TASK REQUIREMENTS →
Write out an exact copy of the line with "functional: WC" and of each line after it, through the end of the records below.

[[ MATERIAL FOR THIS TASK open ]]

First-principles data

Cr5Ir (P4/mmm), neutral iridium monovacancy, Cr-rich case, periodic cell with 24 atoms by SCAN+rVV10 (remark: doubtful: it includes the strain energy of another functional's geometry) => formation enthalpy 1.90 eV
BaAl2S4 (I422), (100) surface, 11.5 Å film by HSEsol+SOC => calculated Eg^dir 4.377 eV; vs observed: bulk BaAl2S4 (cubic, Pa-3): band gap = 4.1 eV
r-TiAl2, bismuth on the titanium site, 1/8 substitution by DFT-LDA => density of states within about 0.4 eV of the Fermi energy 0.544 states/eV per atom
Y4AgZn (P4/mmm) by DFT (PBEsol) => V/N 25.5 A^3/atom
Bi2CuO4 (I4/mmm), (100) face, 7.8-Å-thick slab by r2SCAN meta-GGA => surface energy per unit area 0.67 J/m^2
Ti2Ru2NiAl (P3m1), neutral aluminum-on-titanium antisite defect (next to 3 Al, 3 Ni, 5 Ru and 3 Ti), 36-atom host supercell, chemical potentials taken from the elemental phases by DFT (PBEsol) => formation enthalpy -0.37 eV
Sc2Zr3Zn2 (R3m), neutral zirconium-on-scandium antisite defect (6-fold site), 28-atom simulation cell by DFT (PBEsol) => density of states within about 0.4 eV of the Fermi energy 0.786 states/eV per atom
Ir2PdGa3 (P4/mmm), (110) face, 8.2-Å-thick slab by v2-sregTM => E_vac − EF 4.94 eV
Zr2AuC (Cmcm), (100) face, 4.9-Å-thick slab by HISS => E_vac − EF 3.50 eV
AgFeI4 (I-4), selenium on the iodine site, Se doping level: 25% by PBEsol+SOC (remark: not the ground state) => calculated HOMO-LUMO energy gap ΔEHL 0.000 eV
Mg5Ag4Cu (P4/mmm) by r2SCAN meta-GGA => V/N 17.4 A^3/atom
černýite (Cu2CdSnS4), thallium on the cadmium site, 1/4 substitution by DFT-LDA => calculated HOMO-LUMO energy gap ΔEHL 0.000 eV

HSE06+SOC gives monoclinic PdTa2S6 (space group #12) an intrinsic Seebeck coefficient at 300 K of 90 μV/K, an intrinsic Seebeck coefficient at 600 K of 50 μV/K and an intrinsic Seebeck coefficient at 900 K of 33 μV/K.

a shorted capacitor of polar (Pca21) Hf0.5Zr0.5O2 (001) between Co-ended CoSi2(001) electrodes, 8 cation planes thick, ordered alloy, fluorite-type CoSi2 strained to fit the film, abrupt single-domain model, polarization counted from cubic fluorite, planes counted from the interface that the polarization points away from; r2SCAN+rVV10 (remark: not checked against measurements; the electrode is strained by up to 5.1%); density of states at the Fermi level in cation plane 1 0.029 per eV per cation; density of states at the Fermi level in cation plane 2 0.0020 per eV per cation; density of states at the Fermi level in cation plane 3 0.00019 per eV per cation; density of states at the Fermi level in cation plane 4 1.5e-05 per eV per cation; density of states at the Fermi level in cation plane 5 1.6e-05 per eV per cation; density of states at the Fermi level in cation plane 6 0.00024 per eV per cation
a shorted capacitor of wurtzite GaN (0001) between CoAl(110) electrodes, 8 cation planes thick, CsCl-type CoAl strained to fit the film, abrupt single-domain model, planes counted from the interface that the polarization points away from; r2SCAN+rVV10 (remark: not checked against measurements); density of states at the Fermi level in cation plane 1 0.029 per eV per cation; density of states at the Fermi level in cation plane 2 0.0027 per eV per cation; density of states at the Fermi level in cation plane 3 0.00040 per eV per cation; density of states at the Fermi level in cation plane 4 9e-05 per eV per cation; density of states at the Fermi level in cation plane 5 0.00022 per eV per cation; density of states at the Fermi level in cation plane 6 0.0016 per eV per cation
a shorted capacitor of wurtzite Al0.67Sc0.33N (0001) between Nb-ended NbN(111) electrodes, 8 cation planes thick, ordered alloy with zigzag chains of the rarer cation, rock-salt NbN strained to fit the film, abrupt single-domain model, planes counted from the interface that the polarization points away from; r2SCAN+rVV10 (remark: not checked against measurements; the electrode is strained by up to 5.0%); density of states at the Fermi level in cation plane 1 0.044 per eV per cation; density of states at the Fermi level in cation plane 2 0.0035 per eV per cation; density of states at the Fermi level in cation plane 3 0.00044 per eV per cation; density of states at the Fermi level in cation plane 4 9.9e-05 per eV per cation; density of states at the Fermi level in cation plane 5 0.00029 per eV per cation; density of states at the Fermi level in cation plane 6 0.0020 per eV per cation
a shorted capacitor of polar (Pca21) Hf0.5Zr0.5O2 (111) between Ru(0001) electrodes, 6 cation planes thick, ordered alloy, hcp Ru strained to fit the film, abrupt single-domain model, polarization counted from cubic fluorite, with 1/2 O added and 1/2 H added for each outermost cation at its top interface, polarized toward the top interface, planes counted from the interface that the polarization points away from; r2SCAN+rVV10 (remark: not checked against measurements; the film became distorted at an interface); density of states at the Fermi level in cation plane 1 0.080 per eV per cation; density of states at the Fermi level in cation plane 2 0.0046 per eV per cation; density of states at the Fermi level in cation plane 3 0.00020 per eV per cation; density of states at the Fermi level in cation plane 4 7.7e-05 per eV per cation; density of states at the Fermi level in cation plane 5 0.0014 per eV per cation; density of states at the Fermi level in cation plane 6 0.022 per eV per cation
a shorted capacitor of tetragonal (P4mm) BaTiO3 (001) between Co-ended CoAl(001) electrodes, 17 cation planes thick, ending in BaO, CsCl-type CoAl strained to fit the film, abrupt single-domain model, planes counted from the interface that the polarization points away from; r2SCAN+rVV10 (remark: not checked against measurements); density of states at the Fermi level in cation plane 1 0.045 per eV per cation; density of states at the Fermi level in cation plane 2 0.027 per eV per cation; density of states at the Fermi level in cation plane 3 0.0013 per eV per cation; density of states at the Fermi level in cation plane 4 0.0012 per eV per cation; density of states at the Fermi level in cation plane 5 2.4e-05 per eV per cation; density of states at the Fermi level in cation plane 6 0.00018 per eV per cation
wurtzite AlN(0001) thin-film capacitor with its top and bottom Cr(110) electrodes shorted together, 8 cation planes thick, bcc Cr strained to fit the film, abrupt single-domain model, planes counted from the interface that the polarization points away from; r2SCAN+rVV10 (remark: not checked against measurements); density of states at the Fermi level in cation plane 1 0.013 per eV per cation; density of states at the Fermi level in cation plane 2 0.00093 per eV per cation; density of states at the Fermi level in cation plane 3 9.8e-05 per eV per cation; density of states at the Fermi level in cation plane 4 1.8e-05 per eV per cation; density of states at the Fermi level in cation plane 5 8.1e-05 per eV per cation; density of states at the Fermi level in cation plane 6 0.00069 per eV per cation
a shorted capacitor of tetragonal (P4mm) PbTiO3 (001) between V(001) electrodes, 17 cation planes thick, ending in PbO, bcc V strained to fit the film, abrupt single-domain model, planes counted from the interface that the polarization points away from; r2SCAN+rVV10 (remark: not checked against measurements; the electrode is strained by up to 7.9%); density of states at the Fermi level in cation plane 1 0.072 per eV per cation; density of states at the Fermi level in cation plane 2 0.18 per eV per cation; density of states at the Fermi level in cation plane 3 0.0047 per eV per cation; density of states at the Fermi level in cation plane 4 0.049 per eV per cation; density of states at the Fermi level in cation plane 5 0.00076 per eV per cation; density of states at the Fermi level in cation plane 6 0.035 per eV per cation
a shorted capacitor of wurtzite AlN (0001) between W(110) electrodes, 6 cation planes thick, bcc W strained to fit the film, abrupt single-domain model, planes counted from the interface that the polarization points away from; r2SCAN+rVV10 (remark: not checked against measurements); density of states at the Fermi level in cation plane 1 0.011 per eV per cation; density of states at the Fermi level in cation plane 2 0.00090 per eV per cation; density of states at the Fermi level in cation plane 3 0.00013 per eV per cation; density of states at the Fermi level in cation plane 4 0.00052 per eV per cation; density of states at the Fermi level in cation plane 5 0.0038 per eV per cation; density of states at the Fermi level in cation plane 6 0.020 per eV per cation
tetragonal-phase (P4mm) BaTiO3(001) with SrO-terminated SrRuO3(001) top and bottom contacts shorted together, 13 cation planes thick, ending in TiO2, cubic perovskite SrRuO3 strained to fit the film, abrupt single-domain model, planes counted from the interface that the polarization points away from; r2SCAN+rVV10 (remark: not checked against measurements); density of states at the Fermi level in cation plane 1 0.045 per eV per cation; density of states at the Fermi level in cation plane 2 0.0015 per eV per cation; density of states at the Fermi level in cation plane 3 0.0020 per eV per cation; density of states at the Fermi level in cation plane 4 3.8e-05 per eV per cation; density of states at the Fermi level in cation plane 5 0.00013 per eV per cation; density of states at the Fermi level in cation plane 6 1.9e-06 per eV per cation
hexagonal wurtzite AlN(0001) slab between the Si-terminated (001) surfaces of two CoSi2 electrodes shorted together, 8 cation planes thick, fluorite-type CoSi2 strained to fit the film, abrupt single-domain model, planes counted from the interface that the polarization points away from; r2SCAN+rVV10 (remark: not checked against measurements; an electrode reconstructed); density of states at the Fermi level in cation plane 1 0.0018 per eV per cation; density of states at the Fermi level in cation plane 2 0.00015 per eV per cation; density of states at the Fermi level in cation plane 3 1.5e-05 per eV per cation; density of states at the Fermi level in cation plane 4 4.8e-06 per eV per cation; density of states at the Fermi level in cation plane 5 1.7e-05 per eV per cation; density of states at the Fermi level in cation plane 6 0.00025 per eV per cation
wurtzite Al0.67Sc0.33N(0001) thin-film capacitor with its top and bottom Al(111) electrodes shorted together, 8-cation-plane alloy film, zigzag-chain minority-cation order, Al (fcc) strained to match, abrupt contacts, single-domain state, planes indexed from the contact P points away from; r2SCAN+rVV10 (remark: not checked against measurements; an electrode reconstructed); density of states at the Fermi level in cation plane 1 0.029 per eV per cation; density of states at the Fermi level in cation plane 2 0.0037 per eV per cation; density of states at the Fermi level in cation plane 3 0.00052 per eV per cation; density of states at the Fermi level in cation plane 4 0.00014 per eV per cation; density of states at the Fermi level in cation plane 5 0.00022 per eV per cation; density of states at the Fermi level in cation plane 6 0.0012 per eV per cation
a shorted capacitor of tetragonal (P4mm) KNbO3 (001) between SrO-ended SrVO3(001) electrodes, 17 cation planes thick, ending in NbO2, cubic perovskite SrVO3 strained to fit the film, abrupt single-domain model, planes counted from the interface that the polarization points away from; r2SCAN+rVV10 (remark: not checked against measurements); density of states at the Fermi level in cation plane 1 0.57 per eV per cation; density of states at the Fermi level in cation plane 2 0.0046 per eV per cation; density of states at the Fermi level in cation plane 3 0.092 per eV per cation; density of states at the Fermi level in cation plane 4 0.0014 per eV per cation; density of states at the Fermi level in cation plane 5 0.086 per eV per cation; density of states at the Fermi level in cation plane 6 0.0017 per eV per cation
orthorhombic (Pca2_1) ZrO2(111) ferroelectric capacitor with N-terminated WN(0001) electrodes at zero bias, 6 cation layers thick, NiAs-type WN strained to match the film, single domain with abrupt interfaces, polarization relative to cubic fluorite, layers numbered along the polarization direction; r2SCAN+rVV10 (remark: not checked against measurements; an electrode reconstructed); density of states at the Fermi level in cation plane 1 0.012 per eV per cation; density of states at the Fermi level in cation plane 2 0.0014 per eV per cation; density of states at the Fermi level in cation plane 3 7e-05 per eV per cation; density of states at the Fermi level in cation plane 4 1.4e-05 per eV per cation; density of states at the Fermi level in cation plane 5 0.00018 per eV per cation; density of states at the Fermi level in cation plane 6 0.0035 per eV per cation
ferroelectric t-PbTiO3(001) (P4mm) between (001)-oriented platinum plates with no voltage across them, 17 cation planes thick, ending in PbO, fcc Pt strained to fit the film, single domain, with Ba in place of all the outermost cations at its top interface, polarized toward the top interface, planes counted from the interface that the polarization points away from; r2SCAN+rVV10 (remark: not checked against measurements); density of states at the Fermi level in cation plane 1 0.11 per eV per cation; density of states at the Fermi level in cation plane 2 0.038 per eV per cation; density of states at the Fermi level in cation plane 3 0.0047 per eV per cation; density of states at the Fermi level in cation plane 4 0.0021 per eV per cation; density of states at the Fermi level in cation plane 5 0.00012 per eV per cation; density of states at the Fermi level in cation plane 6 0.00011 per eV per cation
w-AlN(0001) parallel-plate capacitor (MoSi2(110) plates, shorted, V = 0), 8 cation planes thick, tetragonal MoSi2 strained to fit the film, abrupt single-domain model, polarized from bottom to top, with one N moved from the film's outermost layer into the electrode at the top interface, one per 75 Å², neutral cell, planes counted from the interface that the polarization points away from; r2SCAN+rVV10 (remark: not checked against measurements; an electrode reconstructed); density of states at the Fermi level in cation plane 1 0.0039 per eV per cation; density of states at the Fermi level in cation plane 2 0.00032 per eV per cation; density of states at the Fermi level in cation plane 3 4.1e-05 per eV per cation; density of states at the Fermi level in cation plane 4 9.6e-06 per eV per cation; density of states at the Fermi level in cation plane 5 3.9e-05 per eV per cation; density of states at the Fermi level in cation plane 6 0.00052 per eV per cation
Calculated properties

HfOS (space group P213), -3% uniaxial strain along [001]
functional: PBEsol
mean atomic volume: 14.8 Å³ per atom

MgTiPd2 (space group Cmmm)
functional: PET-MAD-S 1.6 (machine-learned potential)
polycrystalline shear modulus in the Voigt-Reuss-Hill approximation: 36.22 GPa
Hill Young's modulus EH: 97.71 GPa
Poisson's ratio νH in the Hill approximation: 0.349
aggregate compressional wave velocity VP: 4.585 km s⁻¹
polycrystalline shear wave velocity: 2.210 km s⁻¹
ΘD (elastic): 293.8 K

FeTi2V3 (space group R-3m)
functional: HSEsol
D(E) averaged from about 0.2 eV below to about 0.2 eV above EF: 0.455 states/eV per atom
polycrystalline shear modulus in the Voigt-Reuss-Hill approximation: 82.26 GPa
Hill Young's modulus EH: 217.8 GPa
elastic stiffness constant C11: 302.6 GPa
elastic stiffness constant C12: 146.0 GPa
elastic stiffness constant C13: 155.7 GPa

Th3P4-type La3Te4, uniaxially strained by -2% along [110]
functional: r²SCAN
D(E) averaged from about 0.4 eV below to about 0.4 eV above EF: 0.770 states/eV per atom
total energy per atom referenced to zero strain: 2.720 meV per atom
σ (uniaxial, tension positive): -1.376 GPa

URuIn5 (space group P4/mmm)
functional: PBEsol
remark: not the ground state
D(E) averaged from about 0.2 eV below to about 0.2 eV above EF: 1.188 states/eV per atom
electron spin polarization in an energy window around EF: 52.23 %
polycrystalline shear modulus in the Voigt-Reuss-Hill approximation: 49.47 GPa
Hill Young's modulus EH: 126.0 GPa
elastic stiffness constant C11: 160.4 GPa
elastic stiffness constant C12: 43.41 GPa

LaPtO4 (space group P-1)
functional: MS-PBEl
computed energy gap: 0.00 eV

Fe5Co6In (space group Immm), +1.6% biaxial strain in the (001) plane, other dimensions held
functional: BEEF-vdW
total magnetic moment per atom: 1.97 Bohr magnetons per atom

NpPd2Si2 (space group I4/mmm), +2.4% isotropic strain within the (110) plane
functional: HSE06
remark: not the ground state
mean atomic volume: 17.7 Å³ per atom

In2GaAlO4 (space group I-4)
functional: r²SCAN
effective mass of electrons: 0.50 m0

CdCu2Se4Ti (space group Fmm2)
functional: PBEsol
mean atomic volume: 22.7 Å³ per atom

CCrFe2Sc (space group P4/mmm)
functional: PET-OMat-S (machine-learned potential)
compression modulus: 153 GPa

Au2GaSe3 (space group Cc)
functional: LDA
D(E) averaged from about 0.4 eV below to about 0.4 eV above EF: 0.405 states/eV per atom

Bi2Ge3O9 (space group P63/m), +1% isotropic strain within the (0001) plane
functional: r²SCAN
mean atomic volume: 15.2 Å³ per atom
experiment: unstrained Bi2Ge3O9 (P63/m): volume 14.86 Å³/atom (diffraction)

CaFeO6Te (space group P312), parallel (FM) spin order
functional: r²SCAN
remark: doubtful: the cell isn't fully relaxed
largest on-site spin moment: 1.818 Bohr magnetons

MgNiO2 (space group Pmmm)
functional: HSE06
largest on-site spin moment: 1.637 Bohr magnetons

Co10Cu2MoW3 (space group P4/mmm), at 7.5 GPa
functional: PBEsol
remark: doubtful: a reported test of magnetic order or of stability may not show what is said of it
total magnetic moment per atom: 0.11 Bohr magnetons per atom

C2Cr3Ga (space group P63/mmc), uniaxial [11-20] strain of +1%, laterally clamped
functional: r²SCAN
total magnetic moment per atom: 0.77 Bohr magnetons per atom

W2Mo2SeTe7 (space group P3m1), -1% uniaxial strain along [1-100]
functional: rev-vdW-DF2
total energy per atom referenced to zero strain: 1.040 meV per atom
σ (uniaxial, tension positive): -1.314 GPa

F6Mg2Pb (space group P-31m)
functional: LDA
compression modulus: 85 GPa

PbV2 (space group I4/mmm), in the unit cell of V2Sn
functional: WC
computed energy gap: 0.00 eV

AlCdY (space group P63/mmc)
functional: PET-OMat-S (machine-learned potential)
E_form: -0.39 eV per atom

ThSi2-type YSi2 (space group I41/amd)
functional: LAK
D(E) averaged from about 0.2 eV below to about 0.2 eV above EF: 0.397 states/eV per atom

Al3As6BGa2 (space group Cm), +1.2% isotropic strain within the (010) plane
functional: LAK
effective mass of electrons: 0.20 m0

CoIr2Y2 (space group Immm), at 10 GPa
functional: PBEsol
D(E) averaged from about 0.2 eV below to about 0.2 eV above EF: 1.010 states/eV per atom
electron spin polarization in an energy window around EF: -44.69 %
largest on-site spin moment: 0.941 Bohr magnetons
magnetocrystalline anisotropy energy (positive for an easy axis): 0.264 meV per atom
magneto-crystalline anisotropy energy (MAE) per volume (positive values favour an easy axis): 2.397 MJ/m³
orbital part of the moment on the most strongly magnetic element: 0.098 Bohr magnetons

[[ MATERIAL FOR THIS TASK closed ]]

RESULT OF THIS TASK →
functional: WC
computed energy gap: 0.00 eV

AlCdY (space group P63/mmc)
functional: PET-OMat-S (machine-learned potential)
E_form: -0.39 eV per atom

ThSi2-type YSi2 (space group I41/amd)
functional: LAK
D(E) averaged from about 0.2 eV below to about 0.2 eV above EF: 0.397 states/eV per atom

Al3As6BGa2 (space group Cm), +1.2% isotropic strain within the (010) plane
functional: LAK
effective mass of electrons: 0.20 m0

CoIr2Y2 (space group Immm), at 10 GPa
functional: PBEsol
D(E) averaged from about 0.2 eV below to about 0.2 eV above EF: 1.010 states/eV per atom
electron spin polarization in an energy window around EF: -44.69 %
largest on-site spin moment: 0.941 Bohr magnetons
magnetocrystalline anisotropy energy (positive for an easy axis): 0.264 meV per atom
magneto-crystalline anisotropy energy (MAE) per volume (positive values favour an easy axis): 2.397 MJ/m³
orbital part of the moment on the most strongly magnetic element: 0.098 Bohr magnetons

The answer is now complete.